§ ASSIGNMENT: From the records below, extract only the lines running from the line with "Li3Ga2, R-3m, -, DFT" to the line with "MgZnO2, R-3m, uniaxially", both lines included, reproducing them exactly.

§ MATERIAL TO PROCESS:

Simulation summary

orthorhombic potassium sodium lutetium oxide K$_{3}$Na$_{2}$Lu$_{7}$O$_{13}$ [Pmn2$_{1}$, No. 31], compare: mixture / RPBE / volume in RPBE 15.28 Å³ per atom / formation energy in RPBE -2.708 eV per atom
orthorhombic lithium cobalt oxide Li$_{4}$CoO$_{4}$ [Cmcm, No. 63], compare: mixture / RPBE / volume in RPBE 10.40 Å³ per atom / formation energy in RPBE -1.481 eV per atom / largest moment on an atom in RPBE 2.85 μB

Computed values

SrY2O2 (I4/mmm), (105) surface
functional: r²SCAN+rVV10
surface formation energy: 0.80 J/m^2

DyIrGe (Pnma)
functional: r2SCAN meta-GGA
E_f: -1.03 eV per atom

Computed values

SrH2PbO2Cl2 (Cm) | DFT-PBEsol | directionally averaged hole effective mass (harmonic mean) 2.053 m_e | arithmetic mean of the Voigt and Reuss shear moduli 11.44 GPa | aggregate Young's modulus Y (VRH) 30.68 GPa | highest Gamma-point phonon wavenumber of the calculated cell 3621 cm^-1 | Poisson's ratio ν_H in the Hill approximation 0.341 | longitudinal sound velocity v_l (polycrystalline) 3.141 km s⁻¹
Zn2HgMgTe4 (P3m1), biaxially strained by -2% in the (0001) plane | DFT-HSE06 | theoretical min. direct gap 1.290 eV | E(ε) − E(0) 6.707 meV/atom | direction-averaged in-plane stress σ_ip (positive for tension) -1.732 GPa
KCsSe (P4_2/mmc), in the CsRbSe lattice | PBEsol+SOC | theoretical min. direct gap 1.642 eV
CoFeSrSi2 (I-4m2), biaxially strained by +1.5% in the (001) plane | HISS | theoretical E_g 0.0 eV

formula, space group, system, theory, remark, highest phonon wavenumber at q = 0 (without LO–TO splitting) [cm^-1], observed
MgZnTe2, P3m1, -, DFT (PBEsol), without LO-TO splitting, 262, -
W2MoC3, P-6m2, -, r2SCAN meta-GGA, without LO-TO splitting, 724, -
3R-copper indium oxide, -, -, DFT (PBEsol), without LO-TO splitting, 660, "highest zone-centre phonon = 678 cm⁻¹ (3-layer polytype, powder, Raman)"
V3Co, Pm-3n, on the lattice of V3Ir, DFT (PBEsol), without LO-TO splitting, 332, -
thallium indium disulfide (TlInS2), I4/mcm, -, DFT (PBEsol), without LO-TO splitting, 330, -
cubic strontium chloride, -, "(001)-plane biaxial strain: +3%, cell clamped out of plane", DFT (PBEsol), without LO-TO splitting, 176, -
ScIrSi3, I4mm, -, DFT (PBEsol), without LO-TO splitting, 460, -
LiAlSi, F-43m, "+2% biaxial strain in the (110) plane, other dimensions held", DFT-LDA, without LO-TO splitting, 371, -
LiISe3, P63, -, SevenNet-0 (machine-learned potential), without LO-TO splitting, 486, -
tantalum arsenide (TaAs), I41md, -, DFT (PBEsol), without LO-TO splitting, 259, "highest zone-centre phonon = 261 cm⁻¹ (at room temperature, by polarised Raman scattering, on a single crystal)"
C, Fd-3m, -, DFT (PBEsol), without LO-TO splitting, 1306, "highest zone-centre phonon = 1332 cm⁻¹ (diamond, single crystal, Raman)"
ScGaAl2N4, P4mm, -, DFT (PBEsol), without LO-TO splitting, 745, -
In2AlPSb2, I-4m2, -, DFT (PBEsol), without LO-TO splitting, 326, -
WTiGe2Si2, P4mm, -, DFT (PBEsol), without LO-TO splitting, 335, -
B2 MgAg, -, -, DFT (PBEsol), without LO-TO splitting, 208, -
NaNCS, R3m, -, PET-OMAD-S (machine-learned potential), without LO-TO splitting, 2049, -
AgBiS2, R-3m, -, DFT (PBEsol), without LO-TO splitting, 251, -
Li2PdAl, F-43m, -, PET-OMAD-S (machine-learned potential), without LO-TO splitting, 432, -
antifluorite potassium telluride, -, -, DFT (PBEsol), without LO-TO splitting, 112, -
rutile tin dioxide, P42/mnm, ε_biax = +3% in the (001) plane, DFT (PBEsol), without LO-TO splitting, 683, "unstrained SnO2 (rutile, P42/mnm): highest zone-centre phonon = 776 cm⁻¹ (single crystal, B2g, Raman)"
fluorite-type PtSn2, Fm-3m, -, DFT (PBEsol), without LO-TO splitting, 144, -
PbZnS2, P-4m2, -, PET-OMAD-S (machine-learned potential), without LO-TO splitting, 282, -
Laves phase RbBi2, -, -, PET-OMAD-S (machine-learned potential), without LO-TO splitting, 89, -
Li3Ga2, R-3m, -, DFT (PBEsol), without LO-TO splitting, 407, -
Ti2CN, P4/mmm, -, DFT (PBEsol), without LO-TO splitting, 613, -
GaAlAs2, P3m1, uniaxially strained by +3.6% along [0001], DFT (PBEsol), without LO-TO splitting, 346, -
TiTaZrAl5, P4/mmm, -, PET-OMAD-S (machine-learned potential), without LO-TO splitting, 314, -
MgZnO2, R-3m, uniaxially strained by -0.8% along [1-100], DFT (PBEsol), without LO-TO splitting, 537, -
tetragonal silicon disulfide, I-42d, -, DFT (PBEsol), without LO-TO splitting, 541, "SiS2 (bulk chain structure of edge-sharing tetrahedra, Ibam): highest zone-centre phonon = 630 cm⁻¹ (Raman)"
HfGeN2, P-6m2, -, r2SCAN meta-GGA, without LO-TO splitting, 589, -
TiVCN, P3m1, -, DFT (PBEsol), without LO-TO splitting, 704, -
YInN2, R-3m, -, DFT (PBEsol), without LO-TO splitting, 569, -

Calculated properties

electron-impact dissociative attachment of H<sub>2</sub>CS gas forming CH<sub>2</sub> and S⁻ | ωB97M-V//ωB97X-D3(BJ) (remark: not checked against measurements) | thermochemical threshold energy at 0 K 3.53 eV
dissociation of an isolated RhCl(PF3) molecule into Rh(PF3) and Cl⁻ upon capture of a free electron | B2GP-PLYP-D3(BJ)//ωB97X-D3(BJ) (remark: not checked against measurements; a ground state's spin is unsure) | thermochemical threshold energy at 0 K -0.50 eV
gas-phase dissociative ionization e⁻ + CF3C≡CH → CF3 + C2H⁺ + 2 e⁻, parent molecule: 3,3,3-trifluoropropyne | PBE0-D3(BJ)//ωB97X-D3(BJ) | thermochemical threshold energy at 0 K 16.71 eV
NH<sub>2</sub>⁻ formation from gaseous Se(NH<sub>2</sub>)<sub>2</sub> by electron-induced ion-pair dissociation, leaving Se(NH<sub>2</sub>)⁺ | B2GP-PLYP-D3(BJ)//ωB97X-D3(BJ) (remark: not checked against measurements) | thermochemical threshold energy at 0 K 10.15 eV
gas-phase electron-impact dissociative ionization SiCl<sub>2</sub>(NiPr<sub>2</sub>) + e⁻ → Cl⁺ + SiCl(NiPr<sub>2</sub>) + 2e⁻ | r2SCAN-D4//ωB97X-D3(BJ) (remark: not checked against measurements) | thermochemical threshold energy at 0 K 16.02 eV
gas-phase ion-pair formation e⁻ + AuCl(PMe3) → AuCl⁻ + PMe3⁺ + e⁻ | PBE0-D3(BJ)//ωB97X-D3(BJ) (remark: not checked against measurements) | thermochemical threshold energy at 0 K 8.64 eV
electron-impact dissociative attachment of WF<sub>2</sub>(OH) gas forming WF(OH) and F⁻ | r2SCAN-D4//ωB97X-D3(BJ) (remark: not checked against measurements; a ground state's spin is unsure) | thermochemical threshold energy at 0 K 2.52 eV
gas-phase ion-pair formation e⁻ + GeH(OMe)3 → Ge(OMe)3⁺ + H⁻ + e⁻ | r2SCAN-D4//ωB97X-D3(BJ) (remark: not checked against measurements) | thermochemical threshold energy at 0 K 9.78 eV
low-density a-InGaZnO4 model with ρ = 5.24 g·cm⁻³, O atom (neighbours Ga at 1.85 Å (which has 4 O), Zn at 1.91 Å (3 O), Zn at 2.06 Å (4 O), Zn at 2.08 Å (3 O); 3.04 Å from the defect) at an O vacancy (charge 0; the missing O was bonded to 1 Ga and 3 Zn; nearest metals Ga at 1.6 Å, Zn at 1.7 Å, Zn at 2.5 Å, Zn at 2.6 Å and Zn at 3.7 Å), 1 eV broadening, energy scale calibrated to ZnO's measured peak / r2SCAN with a full core hole (remark: such values missed their lab check; a learned potential made the glass) / rising-edge energy at 0.25 Mb in the O K-edge absorption spectrum: 532.39 eV / E_centroid (O K-edge XAS, 528–548 eV): 538.65 eV / location of the 1st of 4 maxima in the O K-edge absorption cross-section: 533.5 eV / O K-edge NEXAFS peak energy (2nd peak out of 4): 535.6 eV / photon energy at the 3rd of 4 O K-edge absorption maxima: 537.3 eV / photon energy of the 4th of 4 absorption maxima at the oxygen K edge: 544.0 eV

§ RESULT:
Li3Ga2, R-3m, -, DFT (PBEsol), without LO-TO splitting, 407, -
Ti2CN, P4/mmm, -, DFT (PBEsol), without LO-TO splitting, 613, -
GaAlAs2, P3m1, uniaxially strained by +3.6% along [0001], DFT (PBEsol), without LO-TO splitting, 346, -
TiTaZrAl5, P4/mmm, -, PET-OMAD-S (machine-learned potential), without LO-TO splitting, 314, -
MgZnO2, R-3m, uniaxially strained by -0.8% along [1-100], DFT (PBEsol), without LO-TO splitting, 537, -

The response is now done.